Calling Bullshit

While I’m all over the idea of some stout patriot bringing down a modern jet with a hunting rifle, this one just flat-out didn’t happen:

VLADIMIR PUTIN will be left fuming after a Ukrainian pensioner shot down a SU-35 fighter jet over the skies of Chernihiv, according to claims. Marketed as “world-beating”, the plane costs a whopping £74 million to manufacture. The jets have been deployed to Ukraine and have flown many sorties during the current war. They boast all the qualities associated with the best modern fighters in the world, such as super-manoeuvrability and supersonic speed.
Yet despite these advantages, a humble Ukrainian pensioner was allegedly able to shoot down one of the jets with his hunting rifle – leaving the Russian President incandescent with rage.

Read the article, and study the photographs to understand my skepticism.

18 comments

  1. Sure, using full choke and triple ought buck on the hunting “rifle” he’s holding for the photo op…

    Though in one photo it looks like the rifle he has slung is a Mossy.

    I suspect someone was watching a copy of Flight of the Intruder recently or got a copy of the Stephen Coonts book and decided to tell a vignette of the story from the perspective of the DRV farmer hero, relocated in Ukraine.

    And what was the video of the jet supposed to be?
    Farmer Illya yelling ” Hey y’all! Watch this!”

    Gotta be fake though, Joe Biden says you can’t fight a government if it’s equipped with fighter jets and all you have is a rifle. That’s why we need to take them away from you, see?

**Work request A:** Explain in one to three sentences what reason is given, in the text about the SU-35 claim, for the remark "Gotta be fake though".
**Work request B:** According to the text about the SU-35 claim, how much does the plane cost to manufacture?

**Provided data:**
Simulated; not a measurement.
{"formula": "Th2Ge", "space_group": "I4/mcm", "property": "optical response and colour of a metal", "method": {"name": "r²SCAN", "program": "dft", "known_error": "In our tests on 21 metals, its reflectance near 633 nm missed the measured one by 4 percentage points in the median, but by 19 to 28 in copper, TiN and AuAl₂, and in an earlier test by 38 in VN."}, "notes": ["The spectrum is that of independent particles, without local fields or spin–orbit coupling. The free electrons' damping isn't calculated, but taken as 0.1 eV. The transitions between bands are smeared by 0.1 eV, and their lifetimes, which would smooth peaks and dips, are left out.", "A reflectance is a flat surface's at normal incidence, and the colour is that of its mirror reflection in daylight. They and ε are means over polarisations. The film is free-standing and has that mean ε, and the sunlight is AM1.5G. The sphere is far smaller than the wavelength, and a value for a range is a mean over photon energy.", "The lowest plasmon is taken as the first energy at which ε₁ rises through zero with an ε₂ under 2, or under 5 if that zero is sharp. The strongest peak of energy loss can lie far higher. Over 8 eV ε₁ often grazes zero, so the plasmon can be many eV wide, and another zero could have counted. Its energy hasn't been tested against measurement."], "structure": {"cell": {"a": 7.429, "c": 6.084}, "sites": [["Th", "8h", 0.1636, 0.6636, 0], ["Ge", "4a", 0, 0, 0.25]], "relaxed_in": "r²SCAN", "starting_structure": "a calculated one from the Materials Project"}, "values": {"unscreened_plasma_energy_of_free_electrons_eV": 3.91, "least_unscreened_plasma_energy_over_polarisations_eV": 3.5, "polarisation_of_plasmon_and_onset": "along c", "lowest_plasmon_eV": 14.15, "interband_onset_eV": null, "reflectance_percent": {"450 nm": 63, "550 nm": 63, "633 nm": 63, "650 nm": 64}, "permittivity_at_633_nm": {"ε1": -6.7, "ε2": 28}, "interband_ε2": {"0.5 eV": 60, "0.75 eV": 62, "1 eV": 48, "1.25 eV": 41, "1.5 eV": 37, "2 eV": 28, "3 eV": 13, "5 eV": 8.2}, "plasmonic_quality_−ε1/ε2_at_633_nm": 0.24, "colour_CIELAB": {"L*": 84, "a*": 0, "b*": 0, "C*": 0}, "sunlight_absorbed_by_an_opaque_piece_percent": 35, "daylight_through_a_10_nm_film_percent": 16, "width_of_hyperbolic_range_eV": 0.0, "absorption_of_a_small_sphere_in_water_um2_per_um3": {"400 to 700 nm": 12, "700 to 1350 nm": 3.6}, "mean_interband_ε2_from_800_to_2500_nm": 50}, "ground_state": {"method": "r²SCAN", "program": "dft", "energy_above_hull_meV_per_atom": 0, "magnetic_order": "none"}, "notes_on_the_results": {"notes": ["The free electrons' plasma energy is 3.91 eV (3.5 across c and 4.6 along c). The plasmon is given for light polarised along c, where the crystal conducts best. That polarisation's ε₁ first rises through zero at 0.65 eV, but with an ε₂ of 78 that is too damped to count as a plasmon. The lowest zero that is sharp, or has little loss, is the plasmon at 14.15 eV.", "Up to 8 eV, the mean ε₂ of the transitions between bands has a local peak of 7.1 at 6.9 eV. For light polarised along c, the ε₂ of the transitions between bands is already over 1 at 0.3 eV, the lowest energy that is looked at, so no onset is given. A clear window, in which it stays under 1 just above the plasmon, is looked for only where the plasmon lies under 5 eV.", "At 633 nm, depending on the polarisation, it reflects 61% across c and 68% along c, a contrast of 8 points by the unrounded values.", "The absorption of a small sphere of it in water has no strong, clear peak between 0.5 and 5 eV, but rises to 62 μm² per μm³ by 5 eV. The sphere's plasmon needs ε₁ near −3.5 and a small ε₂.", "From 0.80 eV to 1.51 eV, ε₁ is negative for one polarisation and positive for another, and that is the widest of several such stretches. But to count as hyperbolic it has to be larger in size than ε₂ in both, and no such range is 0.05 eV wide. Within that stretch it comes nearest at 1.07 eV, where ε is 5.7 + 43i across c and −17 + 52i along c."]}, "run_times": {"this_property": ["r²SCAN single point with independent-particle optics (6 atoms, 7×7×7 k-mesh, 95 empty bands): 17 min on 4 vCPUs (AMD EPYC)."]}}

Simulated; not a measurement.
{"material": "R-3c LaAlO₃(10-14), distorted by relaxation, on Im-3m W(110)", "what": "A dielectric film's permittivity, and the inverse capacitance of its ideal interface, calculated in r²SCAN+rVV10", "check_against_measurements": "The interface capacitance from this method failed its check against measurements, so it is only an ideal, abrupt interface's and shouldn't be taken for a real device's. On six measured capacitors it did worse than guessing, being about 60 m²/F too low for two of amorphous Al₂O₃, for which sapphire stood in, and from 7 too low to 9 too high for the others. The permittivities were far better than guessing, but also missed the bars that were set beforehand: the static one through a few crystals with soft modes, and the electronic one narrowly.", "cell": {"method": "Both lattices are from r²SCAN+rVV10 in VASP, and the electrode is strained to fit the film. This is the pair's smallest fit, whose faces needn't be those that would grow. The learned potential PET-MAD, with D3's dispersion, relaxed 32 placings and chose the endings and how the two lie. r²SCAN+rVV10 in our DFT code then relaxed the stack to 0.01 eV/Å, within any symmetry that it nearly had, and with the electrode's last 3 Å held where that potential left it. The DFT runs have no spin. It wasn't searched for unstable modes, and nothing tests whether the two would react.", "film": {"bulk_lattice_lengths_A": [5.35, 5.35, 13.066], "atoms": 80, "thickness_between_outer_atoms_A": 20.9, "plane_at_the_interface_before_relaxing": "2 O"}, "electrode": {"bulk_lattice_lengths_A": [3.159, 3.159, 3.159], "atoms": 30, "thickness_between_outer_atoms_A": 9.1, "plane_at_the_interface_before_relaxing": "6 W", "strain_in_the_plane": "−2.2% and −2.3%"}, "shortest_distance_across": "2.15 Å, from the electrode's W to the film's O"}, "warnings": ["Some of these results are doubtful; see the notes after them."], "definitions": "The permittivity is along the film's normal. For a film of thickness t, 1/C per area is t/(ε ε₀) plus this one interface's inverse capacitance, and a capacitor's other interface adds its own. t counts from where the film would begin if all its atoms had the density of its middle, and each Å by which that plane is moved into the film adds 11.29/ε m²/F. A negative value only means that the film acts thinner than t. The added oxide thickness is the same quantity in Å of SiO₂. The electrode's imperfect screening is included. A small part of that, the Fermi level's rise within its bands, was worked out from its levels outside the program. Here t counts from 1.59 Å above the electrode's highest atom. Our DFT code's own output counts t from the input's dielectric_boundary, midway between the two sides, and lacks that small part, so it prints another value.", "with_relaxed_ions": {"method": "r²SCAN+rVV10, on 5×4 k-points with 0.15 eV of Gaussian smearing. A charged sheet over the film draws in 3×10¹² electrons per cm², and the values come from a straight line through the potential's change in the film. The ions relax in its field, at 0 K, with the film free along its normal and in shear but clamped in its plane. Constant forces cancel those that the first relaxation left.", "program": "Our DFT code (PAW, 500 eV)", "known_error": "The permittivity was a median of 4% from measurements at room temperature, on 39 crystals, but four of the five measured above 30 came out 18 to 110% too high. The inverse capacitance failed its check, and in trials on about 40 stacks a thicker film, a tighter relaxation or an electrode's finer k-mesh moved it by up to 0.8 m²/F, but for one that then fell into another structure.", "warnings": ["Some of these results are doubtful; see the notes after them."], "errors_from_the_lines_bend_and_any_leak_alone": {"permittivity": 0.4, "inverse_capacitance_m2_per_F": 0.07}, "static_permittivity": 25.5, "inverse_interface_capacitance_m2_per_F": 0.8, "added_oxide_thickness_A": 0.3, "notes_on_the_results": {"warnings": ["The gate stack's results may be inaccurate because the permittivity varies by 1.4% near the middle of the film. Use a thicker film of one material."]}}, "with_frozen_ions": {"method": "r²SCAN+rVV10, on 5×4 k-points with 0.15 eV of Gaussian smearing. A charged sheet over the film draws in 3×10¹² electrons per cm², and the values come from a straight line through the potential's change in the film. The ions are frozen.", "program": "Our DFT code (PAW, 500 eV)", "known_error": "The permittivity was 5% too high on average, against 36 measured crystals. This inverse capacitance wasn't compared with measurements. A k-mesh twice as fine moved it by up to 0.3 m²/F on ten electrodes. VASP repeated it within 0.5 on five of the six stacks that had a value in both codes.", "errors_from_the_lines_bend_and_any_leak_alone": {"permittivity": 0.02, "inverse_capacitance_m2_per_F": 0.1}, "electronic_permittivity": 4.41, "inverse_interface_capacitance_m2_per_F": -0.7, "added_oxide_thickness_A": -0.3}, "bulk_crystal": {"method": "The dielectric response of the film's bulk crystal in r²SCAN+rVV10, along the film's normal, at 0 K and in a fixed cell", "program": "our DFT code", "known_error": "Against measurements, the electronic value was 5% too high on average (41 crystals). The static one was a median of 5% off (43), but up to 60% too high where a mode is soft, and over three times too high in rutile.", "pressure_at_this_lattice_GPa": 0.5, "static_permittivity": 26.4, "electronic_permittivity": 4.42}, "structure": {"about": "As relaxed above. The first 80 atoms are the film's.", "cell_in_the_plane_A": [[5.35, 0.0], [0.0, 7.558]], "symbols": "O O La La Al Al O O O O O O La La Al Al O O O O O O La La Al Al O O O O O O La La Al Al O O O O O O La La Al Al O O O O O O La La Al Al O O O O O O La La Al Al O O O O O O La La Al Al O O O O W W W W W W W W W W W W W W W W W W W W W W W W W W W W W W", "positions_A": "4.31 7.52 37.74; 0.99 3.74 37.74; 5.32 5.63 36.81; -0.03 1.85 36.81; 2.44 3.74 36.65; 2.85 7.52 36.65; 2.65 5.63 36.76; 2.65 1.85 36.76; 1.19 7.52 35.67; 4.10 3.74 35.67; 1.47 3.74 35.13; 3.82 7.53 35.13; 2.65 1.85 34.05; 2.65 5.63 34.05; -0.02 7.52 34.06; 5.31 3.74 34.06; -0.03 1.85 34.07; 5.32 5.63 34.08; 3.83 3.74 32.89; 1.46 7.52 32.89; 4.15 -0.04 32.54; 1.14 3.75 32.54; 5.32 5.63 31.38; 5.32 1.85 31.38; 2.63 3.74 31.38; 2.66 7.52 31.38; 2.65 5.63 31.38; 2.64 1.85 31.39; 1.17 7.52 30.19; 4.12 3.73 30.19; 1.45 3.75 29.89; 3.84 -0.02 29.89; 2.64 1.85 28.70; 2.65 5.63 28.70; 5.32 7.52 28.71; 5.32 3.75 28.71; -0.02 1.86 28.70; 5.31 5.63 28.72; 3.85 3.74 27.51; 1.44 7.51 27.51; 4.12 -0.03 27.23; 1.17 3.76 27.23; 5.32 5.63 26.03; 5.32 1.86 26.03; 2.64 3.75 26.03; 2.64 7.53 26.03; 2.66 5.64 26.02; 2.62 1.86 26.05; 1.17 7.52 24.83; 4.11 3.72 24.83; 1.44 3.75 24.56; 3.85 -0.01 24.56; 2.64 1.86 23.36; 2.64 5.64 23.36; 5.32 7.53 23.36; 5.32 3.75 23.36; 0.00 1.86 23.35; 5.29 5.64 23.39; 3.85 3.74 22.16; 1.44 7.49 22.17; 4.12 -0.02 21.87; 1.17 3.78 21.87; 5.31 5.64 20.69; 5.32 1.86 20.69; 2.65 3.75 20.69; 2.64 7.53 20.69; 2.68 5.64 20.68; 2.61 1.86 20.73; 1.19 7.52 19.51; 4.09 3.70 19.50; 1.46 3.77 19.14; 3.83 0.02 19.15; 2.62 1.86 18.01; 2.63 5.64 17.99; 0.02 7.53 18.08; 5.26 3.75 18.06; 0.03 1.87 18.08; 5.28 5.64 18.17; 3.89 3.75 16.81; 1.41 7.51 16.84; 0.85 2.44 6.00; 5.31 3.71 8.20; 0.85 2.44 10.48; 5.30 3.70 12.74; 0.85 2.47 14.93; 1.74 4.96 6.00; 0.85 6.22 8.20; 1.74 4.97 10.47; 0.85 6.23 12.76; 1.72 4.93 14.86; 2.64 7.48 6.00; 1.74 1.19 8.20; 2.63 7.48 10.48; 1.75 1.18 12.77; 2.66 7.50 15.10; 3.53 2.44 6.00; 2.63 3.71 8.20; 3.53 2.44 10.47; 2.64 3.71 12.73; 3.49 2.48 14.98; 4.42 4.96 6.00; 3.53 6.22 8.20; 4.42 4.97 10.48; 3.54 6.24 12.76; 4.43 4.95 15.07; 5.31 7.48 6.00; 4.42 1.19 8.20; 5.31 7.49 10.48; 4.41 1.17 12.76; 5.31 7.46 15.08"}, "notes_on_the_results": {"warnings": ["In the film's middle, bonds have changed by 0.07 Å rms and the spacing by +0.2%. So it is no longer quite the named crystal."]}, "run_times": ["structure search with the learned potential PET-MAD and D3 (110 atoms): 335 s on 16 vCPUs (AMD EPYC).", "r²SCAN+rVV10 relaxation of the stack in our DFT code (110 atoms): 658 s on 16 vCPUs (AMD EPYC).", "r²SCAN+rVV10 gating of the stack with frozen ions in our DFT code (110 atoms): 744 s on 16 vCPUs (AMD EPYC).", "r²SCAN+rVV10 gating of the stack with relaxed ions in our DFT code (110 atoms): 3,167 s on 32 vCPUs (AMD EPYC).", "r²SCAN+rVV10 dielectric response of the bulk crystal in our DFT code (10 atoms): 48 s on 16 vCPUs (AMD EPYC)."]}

**Task result A:** The remark rests on a statement attributed to Joe Biden: you can't fight a government equipped with fighter jets if all you have is a rifle. By that statement, the story of a jet brought down with a rifle has to be fake.

**Task result B:** £74 million